Problem description: Reproduce the first line of the material below and each line after it, exactly, through the line containing "monoclinic Bi2SSeTe [P2_1/m]", and give nothing more.

Supplied data:
Computed values

When Pd8Ag in I4/mmm is calculated with v2-sregTM, the electronic density of states near the Fermi level (within about 0.2 eV) is 1.719 states/eV per atom.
When the (100) surface plane of tetragonal Br5 Cl1 Cs2 Ir1 (space group #107) (7.4-Å-thick slab) is calculated with HSE06 hybrid DFT, the E_vac − E_CBM is 5.61 eV. We ran DFT-LDA on a 2D sheet of orthorhombic Br1 Cr1 Se1 (space group #59) (1 layer thick) and found that its E_vac − E_CBM is 5.56 eV.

monoclinic Pb3Si4Ge [Pm] / PET-MAD-S 1.6 (machine-learned potential) / bulk elastic modulus: 55 GPa
monoclinic Bi2SSeTe [P2_1/m] / PET-OMat-S+D3(BJ) (machine-learned potential) / minimum optical phonon frequency ω_min at the Γ point (imaginary modes negative): 40.19 1/cm
orthorhombic SnZn3Se2Te2 [Amm2] / GGA-PBEsol / hole eff. mass (directional harmonic avg.): 0.407 m_e / G_VRH: 20.04 GPa / modulus of elasticity (Hill average): 52.56 GPa / Hill-averaged Poisson ratio: 0.311 / longitudinal wave velocity of the polycrystalline aggregate: 3.592 km s⁻¹
monoclinic MgHgZnS3 [Cm] / PET-OMAD-S (machine-learned potential) / G_VRH: 20.28 GPa / modulus of elasticity (Hill average): 54.92 GPa / Hill-averaged Poisson ratio: 0.354 / longitudinal wave velocity of the polycrystalline aggregate: 4.313 km s⁻¹ / polycrystalline transverse sound velocity: 2.050 km s⁻¹ / Debye temperature derived from elastic moduli: 244.4 K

Computed values

O/NiSi2(111) (fluorite, Si-terminated, 8.0 O atoms/nm², random deposition + anneal), mean of 2 samples, cut with its top layer 0.78 Å above the next (Ni) layer, 151 Å² surface cell by r²SCAN -> average Ni-O bonding distance, added atoms to substrate atoms 2.07 angstrom, average Si-O bonding distance, added atoms to substrate atoms 1.66 angstrom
crystal; case; method; remark; initial-state Zn 1s binding-energy shift (relative to its element's mean in the defect-free film) [eV]; initial-state Zn 1s binding-energy shift (relative to the same atom without the defect) [eV]
low-density a-InGaZnO4 (ρ = 4.75 g/cm³); "Zn atom (bonded to 4 O; 3.31 Å from the defect) at interstitial H (charge -1; as H on metal; nearest metals Ga at 1.6 Å, In at 2.3 Å, Zn at 2.7 Å, Ga at 3.0 Å and Ga at 3.0 Å)"; r2SCAN meta-GGA; "not checked against measurements; a learned potential made the glass; usually not the lowest form at this charge; includes a lasting rearrangement of the glass; without the cell's charged background, about 0.2 eV higher per unit of positive charge; with the core hole its sign may differ"; -0.33; -0.68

| crystal | space group | system | functional | remark | result | observed |
|---|---|---|---|---|---|---|
| tetragonal Mg₇Sc | I4/mmm, #139 | point defect Sc_{Mg}⁰ (next to 10 Mg and 2 Sc), 72-atom simulation cell, Mg-rich chemical potentials | PBEsol | - | defect formation energy 0.41 eV | - |
| rhombohedral gallium antimonide | R-3m, #166 | point defect Ga_{Sb}⁰, 28-atom simulation cell, Ga-rich chemical potentials | r2SCAN | - | defect formation energy 0.74 eV | - |
| orthorhombic TiMnSb | Pnma, #62 | (010) surface plane, film thickness 7.6 Å | r2SCAN | doubtful | density of states within about 0.2 eV of the Fermi energy 0.422 states/eV per atom; spin polarization near the Fermi level -98.33 %; max. atomic spin moment ms 3.966 μ_B | - |
| monoclinic Hf₂Zr₄Nb₂CN₇ | C2/m, #12 | near configuration | PBEsol | doubtful | pair interaction energy (negative = attractive) 0.062 eV | - |
| tetragonal Na₃GaI₄ | I4/mmm, #139 | - | PBEsol | - | electron effective mass m* 0.28 m_0 | - |
| tetragonal platinum | I4/mmm, #139 | (110) surface plane, film thickness 21.3 Å | r2SCAN | - | work function Φ 5.60 eV | Pt (Fm-3m): work function 5.4 eV ((110) face) |
| cubic NaAg₃S₂ | Fd-3m, #227 | - | GW (G0W0@HSE06) | - | calculated largest energy gap near the Fermi level 2.027 eV; calculated energy gap between occupied and unoccupied states 2.027 eV | - |
| tetragonal AgCuAl₂S₄ | I-42m, #121 | - | PET-MAD-S 1.6+D3(BJ) (machine-learned potential) | - | frequency of the lowest Γ-point optical mode (negative values denote imaginary frequencies) 68.83 cm-1 | - |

crystal & symmetry & case & functional & ionization potential [eV] \\
\hline
PdSnSe$_{4}$ & - & freestanding sheet & DFT-PBEsol & 5.58 \\
Rb2PdH4 & P42/mnm & (100) surface, 5.8 Å film & AM05 & 4.11 \\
First-principles data

Formula & Case & Functional & Remark & Nearest-neighbour distance from the molecule's Al to surface Cu [Å] & Nearest-neighbour distance from the molecule's C to surface Cu [Å] & Maximum Al-C bond elongation upon adsorption [%] \\
\hline
clean Cu(111) & triethylaluminium adsorbed, 0.88 nm² of surface per supercell & r2SCAN+rVV10 & crowded by its periodic images & 2.53 & 2.18 & 11 \\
compound	case	method	remark	quadrupole coupling C_Q of ⁷¹Ga [MHz]
InGaZnO₄ in a low-density amorphous state at 5.53 g/cm³	Ga atom (bonded to 4 O at 1.82 to 1.88 Å) (the higher in coupling of 2 such), defect-free, melt-quenched sample 1	HSE06 on r2SCAN geometries	such values missed their lab check; a learned potential made the glass	17.3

First-principles data

MnFeAl2 (space group Fm-3m), (110) surface, 6.1 Å film by HSE -> density of states within about 0.2 eV of the Fermi energy 0.319 states/eV per atom, spin polarization ratio near the Fermi energy 3.42 %, largest single-site spin moment (m$_{max}$) 3.810 Bohr magnetons
PtAgCu2 (space group R-3m) by r²SCAN -> lattice parameter a 2.736 angstrom, lattice parameter c 51.96 angstrom, ρ 12.72 g/cm³, mean distance to the closest neighbouring atom 2.669 angstrom, closest atom–atom distance 2.640 angstrom
Sr4 Zn1 (space group I4/mmm), O$_{\mathrm{i}}^{0}$ center, periodic cell with 25 atoms by SG4 -> density of states within about 0.4 eV of the Fermi energy 1.041 states/eV per atom
As6 La5 Y1 (space group C2/m) by GGA-PBEsol (remark: without LO-TO splitting) -> ω$_{max}$(Γ) 174 1/cm
As2 Au1 La1 Zn1 (space group P3m1), V$_{\mathrm{Zn}}^{0}$ center, periodic cell with 45 atoms by r²SCAN -> density of states within about 0.4 eV of the Fermi energy 0.162 states/eV per atom
Al3 In3 N4 P2 (space group P1), V$_{\mathrm{Al}}^{0}$ center (site 2 of 3), periodic cell with 24 atoms by r²SCAN -> maximum change in position of a host atom 1.958 angstrom
Al2 Au4 Sr3 (space group C2/m) by r²SCAN -> density of states within about 0.2 eV of the Fermi energy 0.539 states/eV per atom
Chevrel-phase Mo$_{3}$Te$_{4}$, Bi$_{\mathrm{Mo}}$ center, 1/12 substitution by DFT-LDA -> computed E$_{gap}$ (HOMO-LUMO) 0.000 eV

Calculated properties

We ran PBEsol on scheelite-type CaZnF₄ and found that its formation energy is -3.12 eV/atom.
crystal & symmetry & case & experiment & functional & remark & result \\
\hline
As1 Li1 Mn1 & P4/nmm, #129 & Sn incorporated on the As sublattice (Sn$_{\mathrm{As}}$), x_Sn = 25% & - & DFT (PBEsol) & not the ground state & average DOS within approximately ±0.4 eV of the Fermi level 0.553 states/eV per atom; spin polarization around the Fermi energy -16.78 %; net magnetic moment of the simulation cell (spin only) 8.796 Bohr magnetons; maximum site-projected spin moment 2.212 Bohr magnetons \\
P1 W1 & I4$_{1}$md, #109 & (110) facet, slab thickness = 3.4 Å & - & DFT (PBEsol) & - & surface energy 2.24 J/m2 \\
cubic Na$_{3}$SbS$_{4}$ & - & (001) facet, slab thickness = 17.8 Å & - & HSE06@PBE & - & theoretical band-gap energy 3.10 eV \\
Pd & - & (111) surface slab, approx. thickness 11 Å, Ni instead of the outermost Pd & - & DFT-LDA & - & E$_{vac}$ − E$_{F}$ 5.20 eV \\
zinc-blende ZnS & F-43m & (110) surface, 17.1 Å film & ionisation energy = 7.5 eV ((110) face, photoemission) & HSE06@PBE & - & ionization potential (IP) 6.86 eV \\
zinc-blende ZnSe & F-43m & (110) surface, 15.9 Å film & surface energy = 0.6 J/m² ((110) face, fracture energy, fracture experiments) & DFT (PBE) & doubtful: it includes the strain energy of another functional's geometry & surface energy 0.31 J/m2 \\
TiSTe & - & sheet, under +3% of biaxial strain in its plane & - & DFT (PBE) & doubtful & E$_{vac}$ − E$_{F}$ 4.80 eV \\
Cl4 Pd1 Pt1 & - & free-standing 2D crystal & - & r2SCAN+D3(BJ)-ATM+SOC & doubtful: it includes the strain energy of another functional's geometry & heat of formation -0.54 eV per atom \\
Task: estimate the r²SCAN0 result for Ba16AgHf3O24 in P-1 (remark: the magnetic order is undecided).
Answer: magnetic moment 0.02 Bohr magnetons per atom

Task: estimate the DFT-r2SCAN result for the ThMo₆Se₈(112̄0) surface in R3̄.
Answer: ionization potential (IP) 5.20 eV

Task: estimate the DFT-r2SCAN result for Cs₆Ta₃Ni₃Cu₂Zn₂As₁₀ in P4̄m2.
Answer: magnetic moment 0.00 Bohr magnetons per atom

Task: estimate the DFT-r2SCAN result for MgSc₈In₂₂TcS₄₈ in R3 (remark: the magnetic order is undecided).
Answer: maximum local magnetic moment 1.98 Bohr magnetons, μ0M 0.02 T and E(lowest non-FM order) − E(FM) 0.0 meV per magnetic atom

Q: What does DFT-r2SCAN give for the ScIrTe(110) surface in F4̄3m?
A: The electron work function is 3.65 eV.

Task: estimate the r²SCAN, against HSE06's band edges result for N on O's site in La4Si2O7Se3 in I41/amd.
Answer: depth of the impurity acceptor level above the top of the valence band 0.59 eV and ionization energy of the deepest defect level, measured from the nearer band edge 0.59 eV

Q: What does DFT-r2SCAN give for zircon-type ZrSiO₄?
A: The bulk modulus B0 is 226 GPa.
As measured, it has a bulk modulus of 223.9 GPa (zircon, 298 K, adiabatic).

Task: estimate the DFT-HSE06 result for Sc₁₁Ga₄SnO₂₄ in P1.
Answer: V/N 11.5 A^3/atom

Q: What does DFT-r2SCAN give for Ni₂Pd₃ in C2/c?
A: The maximum local magnetic moment is 1.07 Bohr magnetons, the μ0M is 0.47 T, the absolute DOS spin polarization at EF is 74 % and the E(lowest non-FM order) − E(FM) is 34 meV per magnetic atom.

Q: What does BEEF-vdW, on RPBE's structures give for the Au₄GeAs₇(001) surface in P1 (slab: large) (remark: relaxed again to a c axis 12% shorter than its try's)?
A: The COOH adsorption energy (BEEF-vdW) is -0.64 eV, the HCOO adsorption energy (BEEF-vdW) is -1.32 eV and the COOH adsorption energy minus HCOO adsorption energy using the BEEF-vdW functional is 0.68 eV.

Task: estimate the DFT-r2SCAN result for Li₂GeSe₃ in Cmc2₁.
Answer: calculated min. direct gap 2.15 eV and calculated energy gap including spin-orbit interaction 1.92 eV

Task: estimate the r²SCAN+U result for VP₂O₇ in P2₁/c.
Answer: calculated min. direct gap 1.12 eV

Q: What does DFT-r2SCAN give for Ta₁₄Nb₄W₆GeS₃ in P4mm?
A: The ρ_calc is 14.40 g/cm^3, the E_compound − E_competing phases is 48 meV/atom, the E_coh is 7.33 eV atom⁻¹ and the DOS at EF is 0.61 per eV per atom.

Q: What does SCAN give for Ba3Lu2Ag2O5Te2 in I4/mmm?
A: The formation energy per atom is -2.54 eV atom⁻¹.

Q: What does DFT-r2SCAN give for Ba₈SnO₆ in I4/mmm?
A: The ρ_calc is 5.63 g/cm^3, the E_compound − E_competing phases is 49 meV/atom and the E_coh is 4.77 eV atom⁻¹.

Task: estimate the the study of doping limits (r²SCAN+rVV10, against HSE06's band edges) result for RbCu₂TaTe₂Se₂ in Ama2.
Answer: p-type pinning level E_pin − E_VBM -0.26 eV, n-type doping limit below the CBM 0.52 eV and higher of the two doping limits, each measured into the gap from its band edge 0.52 eV

Task: estimate the r²SCAN+rVV10 result for olivine-type CaYGaO₄ in Pnma.
Answer: V/N 13.9 A^3/atom

Q: What does DFT-r2SCAN give for HfRuTe in F4̄3m?
A: The shear modulus is 67 GPa and the Young's modulus is 175 GPa.

Task: estimate the DFT-r2SCAN result for BeB₃₁ON₃₁ in R3m.
Answer: shear modulus 388 GPa and Young's modulus 870 GPa

Task: estimate the DFT-r2SCAN result for the TiNiAl(211) surface in Imma.
Answer: γ_surf 1.99 J/m²

Task: estimate the r²SCAN+rVV10 result for LiHg₃₀CmSe₈S₂₄ in Cm.
Answer: V/N 26.3 A^3/atom

Q: What does DFT-r2SCAN give for HgInGaSe₂S₂ in C2?
A: The formation energy per atom is -0.62 eV atom⁻¹.

Q: What does DD-r²SCANH give for Mg₂SiO₄ in Pmma?
A: The calculated band-gap energy is 7.62 eV.
In the lab, Mg2SiO4 (forsterite, Pnma) shows a band gap of 8.7 eV (300 K, normal-incidence specular reflectance).

Task: estimate the DFT-r2SCAN result for Rb₂LaPd₅As₂ in Cmcm.
Answer: shear modulus 13 GPa and Young's modulus 36 GPa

First-principles data

[GGA-PBEsol] SiVW (space group I4mm): bulk modulus = 240 GPa
[MACE-MPA-0+D3(BJ) (machine-learned potential)] As2BaO8Ti (space group P-3): bulk modulus = 40 GPa
[GGA-PBEsol] HgRb2Te (space group Fm-3m): bulk modulus = 16 GPa
[PET-OMAD-S (machine-learned potential)] Ag2MgSn (space group P4/mmm): bulk modulus = 71 GPa
[PET-OMAD-S (machine-learned potential)] RbY2CsS4 (space group P-6m2): bulk modulus = 44 GPa
[PET-OMat-S+D3(BJ) (machine-learned potential)] Sc2GaAl3P6 (space group P31m): bulk modulus = 78 GPa
[GGA-PBEsol] Cd3ZnSTe3 (space group P3m1): bulk modulus = 46 GPa
[GGA-PBEsol] Ni4PdSc (space group F-43m): bulk modulus = 189 GPa
[r²SCAN] BaCu2 (space group P6/mmm): bulk modulus = 43 GPa
[Stillinger-Weber (force field)] Hg2S4SeZn3 (space group Imm2): bulk modulus = 75 GPa
[PET-MAD-S 1.6 (machine-learned potential)] InMg4Zn2 (space group R-3m): bulk modulus = 44 GPa
[PET-OMAD-S (machine-learned potential)] Al2CaSiSn (space group P3m1): bulk modulus = 51 GPa
[GGA-PBEsol] CuSiZn4 (space group P4/mmm): bulk modulus = 89 GPa
[MACE-MPA-0 (machine-learned potential)] FeNi4Pd (space group F-43m): bulk modulus = 196 GPa
[GGA-PBEsol] BaSb2Sr2 (space group P-3m1): bulk modulus = 29 GPa
[r²SCAN] wurtzite beryllium telluride: bulk modulus = 59 GPa; vs observed: BeTe (zinc blende (B3), F-43m): bulk modulus 66.8 GPa (powder, 300 K)
[HSE] Al3CW8 (space group P422): bulk modulus = 266 GPa
[PET-OMAD-S (machine-learned potential)] Au2BaLaZn2 (space group P-3m1): bulk modulus = 53 GPa
[GGA-PBEsol] Be2Cd2S3Te (space group R3m): bulk modulus = 65 GPa
[GGA-PBEsol] CSbTa2 (space group P63/mmc): bulk modulus = 195 GPa
[MACE-MPA-0 (machine-learned potential)] Al2CsKSi2 (space group P4mm): bulk modulus = 17 GPa
[GGA-PBEsol] Ag2BaCl8 (space group I422): bulk modulus = 15 GPa
[PET-MAD-S 1.6 (machine-learned potential)] CuRh2W (space group Pmmm): bulk modulus = 219 GPa
[GGA-PBEsol] TiTaNi (space group Fmmm): bulk modulus = 192 GPa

Task: estimate the HSE06 result for a neutral O interstitial in ScCoBN (P4/nmm) (32-atom cell, from the pure elements) (remark: doubtful: it includes the strain energy of another functional's geometry).
Answer: formation enthalpy 1.25 eV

RPBE predicts that Ag replacing Si at the (110) twin boundary in NiSi with the MnP structure (1 solute atom per 0.68 nm²) (remark: not checked against measurements) has a minimum segregation energy over all sites, relative to a substitutional site in bulk NiSi (negative if bound) of -0.49 eV.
formula & space group & case & functional & remark & result & experiment \\
\hline
Sr2BaO3 & P-3m1, #164 & [0001] axis strained by -3%, remaining dimensions unchanged & SevenNet-l3i5 (machine-learned potential) & - & lowest optical phonon at the zone centre (negative if imaginary) 71.64 cm⁻¹ & - \\
rock-salt NaF & - & - & LDA & - & volume 12 Å³/atom & volume = 12.44 Å³/atom (303 K, diffraction) \\
Y2Re4SiGeC2 & Amm2 & -0.8% biaxial strain in the (001) plane & CHGNet 0.3.0 (machine-learned potential) & - & volume 16 Å³/atom & - \\
Rb4HCl3 & P4/mmm, #123 & - & PBE0@PBE & - & calculated band gap 5.0 eV & - \\
V2O3F & C2/m, #12 & - & PBE+U & - & formation energy -2.7 eV/atom & - \\
NaNiO2 & P21/c & - & PBEsol & - & volume 10 Å³/atom & NaNiO2 (C2/m): volume = 9.98 Å³/atom (diffraction) \\
zinc-blende SiGe & F-43m, #216 & - & r2SCAN & - & bulk modulus 88 GPa & - \\
TiBr2 & - & 2D sheet, uniaxially strained by +2.4% along a shortest lattice vector, transverse dimensions unchanged & r2SCAN & doubtful: the gap is so narrow that the bands may be inverted & mean electron effective mass 1.82 m_e & - \\
Co6NbTa & P4/mmm, #123 & - & LDA & - & lattice constant a 3.558 Å; lattice constant c 7.116 Å; density 11.57 g/cm³; mean distance to the nearest neighbour 2.515 Å & - \\
Ga6CuCo & P-6m2, #187 & - & PBEsol & - & volume 15 Å³/atom & - \\
Sr2MnGe2O7 & P-421m & - & PBE+U & - & formation energy -2.6 eV/atom & - \\
Mn2P2S3Se3 & Cm, #8 & -0.5% equibiaxial strain in (001) & LDA & - & largest spin moment on one atom 4.406 μB; energy relative to the unstrained cell 0.413 meV/atom; mean in-plane stress, positive in tension -0.677 GPa & unstrained MnPS1.5Se1.5 (alloy, layered rhombohedral, MnPSe3 type, R-3): ordered moment = 4.37 μB (for Mn, 15 K, neutron magnetic PDF) \\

Pr2TiO5 (praseodymium titanium oxide) (space group Pnma, No. 62), (1 1 0) facet, top layer a half-occupied layer of O, then Pr, Pr, Ti, 3 O, 3 O, Ti, Pr, Pr, 4 O and Pr by r2SCAN (remark: 4f levels left out) -> computed gap at face 3.87 eV
SrInAsO(11-20) surface (space group P63mc, No. 186), top layer SrInAsO, then SrInAsO by r2SCAN -> computed gap at face 1.41 eV
barite-type BaSeO4(0 0 1) surface, top layer O, then O and Ba by r2SCAN -> computed gap at face 4.62 eV
CrN2 (chromium nitride) (space group P63/mmc, No. 194), (10-10) facet, top layer Cr, then 4 N by r2SCAN -> computed gap at face 0.00 eV
Al2AsP(1 1 2) surface (space group P-4m2, No. 115), top layer Al2AsP, then Al2AsP by r2SCAN -> computed gap at face 1.42 eV
Ba2YTaO6 (space group Fm-3m), (111) surface, ending in half a plane of Y over BaO3 by r2SCAN -> computed gap at face 2.02 eV
Na6CoSe4 (sodium cobalt selenide) (space group P63mc, No. 186), (10-10) facet, top layer Na, then 2 Na by r2SCAN -> computed gap at face 1.64 eV
MgFe(CO3)2 (space group P-1), (011) surface, ending in 2 O over MgFeC2O2 by r2SCAN+U -> computed gap at face 3.35 eV
ZrP2S8(0 0 1) surface (space group P-4n2, No. 118), top layer S, then a half-occupied layer of S, P and S by r2SCAN+rVV10 -> computed gap at face 1.60 eV
BaCa2P2 (space group P-3m1), (0001) surface, ending in Ca over P by r2SCAN+rVV10 -> computed gap at face 1.76 eV
BaAuSbTe3 (space group P21/m), (10-1) surface, ending in Ba over Te by r2SCAN+rVV10 -> computed gap at face 0.47 eV
marcasite-type RuTe2(1 0 1) surface (space group Pnnm, No. 58), top layer Te, then Ru by r2SCAN -> computed gap at face 0.52 eV
ScVO2(SeO3)2(0 1 0) surface (space group P21/c, No. 14), top layer O, then Sc by r2SCAN -> computed gap at face 2.56 eV
Cr2SiO4(0 1 0) surface (space group Fddd, No. 70), top layer CrO2, then Si by r2SCAN+U -> computed gap at face 1.75 eV
NbCl4 (niobium chloride) (space group C2/m, No. 12), (1 0 0) facet, top layer Cl, then Cl and 2 Cl by r2SCAN+rVV10 -> computed gap at face 1.23 eV
C14H30CoN2O16(1 0 0) surface (space group P-1, No. 2), top layer O, then O and CH4O by r2SCAN+U+rVV10 -> computed gap at face 3.15 eV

Answer to the exercise:
Computed values

When Pd8Ag in I4/mmm is calculated with v2-sregTM, the electronic density of states near the Fermi level (within about 0.2 eV) is 1.719 states/eV per atom.
When the (100) surface plane of tetragonal Br5 Cl1 Cs2 Ir1 (space group #107) (7.4-Å-thick slab) is calculated with HSE06 hybrid DFT, the E_vac − E_CBM is 5.61 eV. We ran DFT-LDA on a 2D sheet of orthorhombic Br1 Cr1 Se1 (space group #59) (1 layer thick) and found that its E_vac − E_CBM is 5.56 eV.

monoclinic Pb3Si4Ge [Pm] / PET-MAD-S 1.6 (machine-learned potential) / bulk elastic modulus: 55 GPa
monoclinic Bi2SSeTe [P2_1/m] / PET-OMat-S+D3(BJ) (machine-learned potential) / minimum optical phonon frequency ω_min at the Γ point (imaginary modes negative): 40.19 1/cm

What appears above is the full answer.